Exchanging Ohmic Losses in Metamaterial Absorbers with Useful Optical Absorption for Photovoltaics

TL;DR

This paper demonstrates that metallic layers in metamaterial absorbers can be engineered to convert resistive losses into useful optical absorption, significantly enhancing photovoltaic efficiency by achieving up to 95% absorption in semiconductor layers.

Contribution

It introduces a method to exchange Ohmic losses with useful absorption in metamaterial absorbers, enabling near-perfect photovoltaic performance through tailored geometry and material properties.

Findings

Achieved 75%-95% absorption in semiconductor layers

Converted metamaterial absorbers into efficient photovoltaic devices

Applicable to photodetectors and optical devices with resistive losses

Abstract

Using metamaterial absorbers, we have shown that metallic layers in the absorbers do not necessarily constitute undesired resistive heating problem for photovoltaics. Tailoring the geometric skin depth of metals and employing the natural bulk absorbance characteristics of the semiconductors in those absorbers can enable the exchange of undesired resistive losses with the useful optical absorbance in the active semiconductors. Thus, Ohmic loss dominated metamaterial absorbers can be converted into photovoltaic near-perfect absorbers with the advantage of harvesting the full potential of light management offered by the metamaterial absorbers.
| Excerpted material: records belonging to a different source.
Se -3.32 -3.48 -2.435
Se -6.73 -6.969 -2.346
O -5.859 -5.59 -1.95
O -8.957 -4.738 -1.699
O -4.637 -3.457 -1.095
O -7.959 -6.925 -0.936
Pt -5.089 -5.16 -0.087
Pt -1.88 -1.919 0.036
Pt -5.225 -8.64 0.061
Pt -8.266 -5.202 0.141
O -2.591 -3.664 0.491
O -5.838 -6.875 0.595
O -12.263 -6.972 1.017
O -0.96 -5.699 1.703
O -7.94 -8.188 1.833
O -4.333 -4.843 1.759
O -10.845 -9.065 1.921
O -7.5 -5.642 1.931
O -5.312 -8.712 2.02
O -1.976 -1.933 1.993
Se -3.351 -3.359 2.186
Se -6.591 -7.165 2.264
Se -6.646 -10.422 3.939
Se -3.544 -6.931 3.88
O -9.435 -8.387 4.24
O -2.565 -8.279 4.176
O -9.261 -5.659 4.193
O 0.903 -4.808 4.216
O -2.524 -5.615 4.252
O -5.915 -9.004 4.525
O -6.045 -4.86 4.547
O -7.941 -10.541 5.25
O -4.548 -6.942 5.388
O 2.045 -7.026 5.655
Pt -8.662 -8.831 6.034
Pt -1.845 -8.718 6.029
Pt -1.814 -5.185 6.104
Pt -8.49 -12.345 6.22
Pt -5.065 -8.682 6.293
Pt -5.117 -5.134 6.306
O -2.257 -6.963 6.954
O -5.543 -10.421 7.211
O -1.379 -9.229 7.924
O -7.614 -11.905 7.995
O -4.252 -8.288 8.094
Se -6.905 -10.451 8.45
Se -3.289 -6.937 8.452
Se -3.823 -10.524 10.356
O -2.858 -9.159 10.66

One Se vacancy (O30Pt10Se9, charge -3, atomic moments summing to 0.9 μB), loosely relaxed in r2SCAN+rVV10:
49
Lattice="-6.6192 -3.4886 -6.1621 3.2314 -6.9773 6.1647 -6.932 -3.4886 6.1725" pbc="T T T"
Se -3.303 -3.488 -2.396
Se -6.729 -6.965 -2.338
O -5.862 -5.585 -1.939
O -8.97 -4.735 -1.695
O -4.632 -3.456 -1.077
O -7.963 -6.924 -0.93
Pt -5.087 -5.167 -0.082
Pt -5.24 -8.656 0.068
Pt -8.264 -5.192 0.136
Pt -1.858 -1.917 0.054
O -2.571 -3.653 0.506
O -5.826 -6.887 0.61
O -12.21 -6.977 0.926
O -0.96 -5.694 1.727
O -7.947 -8.187 1.826
O -4.326 -4.832 1.756
O -10.861 -9.072 1.894
O -7.5 -5.642 1.921
O -5.321 -8.746 2.021
O -1.968 -1.913 2.003
Se -3.351 -3.348 2.191
Se -6.602 -7.167 2.262
Se -6.654 -10.422 3.939
Se -3.549 -6.932 3.875
O -2.583 -8.28 4.184
O -9.236 -5.673 4.204
O 0.886 -4.813 4.218
O -9.438 -8.407 4.264
O -2.545 -5.611 4.254
O -5.955 -8.999 4.541
O -6.019 -4.841 4.507
O -7.943 -10.553 5.311
O -4.58 -6.935 5.398
O 2.115 -7.026 5.696
Pt -1.843 -8.713 6.028
Pt -8.67 -8.836 6.064
Pt -1.814 -5.186 6.098
Pt -8.491 -12.339 6.183
Pt -5.078 -8.685 6.297
Pt -5.082 -5.124 6.257
O -2.271 -6.959 6.945
O -5.551 -10.422 7.216
O -1.375 -9.219 7.917
O -7.637 -11.904 7.973
O -4.255 -8.297 8.089
Se -6.913 -10.457 8.444
Se -3.299 -6.942 8.436
Se -3.825 -10.519 10.34
O -2.857 -9.148 10.626

One Pt vacancy (O30Pt9Se10, charge -2), loosely relaxed in r2SCAN+rVV10:
49
Lattice="-6.6192 -3.4886 -6.1621 3.2314 -6.9773 6.1647 -6.932 -3.4886 6.1725" pbc="T T T"
O -7.624 -4.72 -4.3
Se -6.484 -3.444 -4.044
Se -3.326 -3.465 -2.27
Se -6.781 -6.967 -2.249
O -5.852 -5.619 -1.807
O -2.412 -2.125 -1.806
O -9.409 -4.956 -1.746
O -7.964 -6.994 -0.862
O -4.527 -3.476 -0.876
Pt -5.02 -8.694 -0.017
Pt -8.525 -5.262 0.018
Pt -5.066 -5.214 0
Pt -1.671 -5.205 0.033
Pt -1.685 -1.689 0.031
O -12.415 -7 0.737
O -5.584 -6.963 0.861
O -2.207 -3.447 0.9
O -4.139 -9.001 1.749
O -11.123 -9.133 1.821
O -7.696 -8.339 1.808
O -7.657 -5.624 1.818
O -4.306 -4.818 1.821
O -0.935 -5.61 1.851
Se -6.765 -6.991 2.249
Se -3.394 -3.456 2.269
Se -3.539 -7.012 3.897
Se -7.066 -10.514 4.049
O -5.927 -9.236 4.305
O -2.637 -8.37 4.349
O -2.627 -5.649 4.345
O -5.994 -4.859 4.317
O 0.731 -4.844 4.346
O -9.359 -8.319 4.357
O -4.724 -7.023 5.267
O 2.042 -6.951 5.282
O -8.064 -10.447 5.442
Pt -5.243 -8.781 6.136
Pt -5.261 -5.267 6.136
Pt -1.849 -8.724 6.163
Pt -1.866 -5.252 6.165
O -5.74 -10.497 7.05
O -2.402 -6.992 7.036
O -1.063 -9.075 7.978
O -4.512 -8.349 7.972
O -7.805 -11.821 8.183
Se -3.599 -7.008 8.432
Se -6.933 -10.477 8.489
Se -3.696 -10.458 10.015
O -2.824 -9.115 10.322

One interstitial O atom (O31Pt10Se10, charge -2), loosely relaxed in r2SCAN+rVV10:
51
Lattice="-6.6192 -3.4886 -6.1621 3.2314 -6.9773 6.1647 -6.932 -3.4886 6.1725" pbc="T T T"
Se -6.671 -3.519 -4.017
Se -3.581 -3.466 -2.294
Se -6.862 -6.981 -2.193
O -2.589 -2.156 -1.89
O -5.881 -5.631 -1.844
O -9.066 -4.822 -1.662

Based on experimental permittivity data for indium gallium nitride, we have shown that between 75%-95% absorbance can be achieved in the semiconductor layers of the converted metamaterial absorbers. Besides other metamaterial and plasmonic devices, our results may also apply to photodectors and other metal or semiconductor based optical devices where resistive losses and power consumption are important pertaining to the device performance.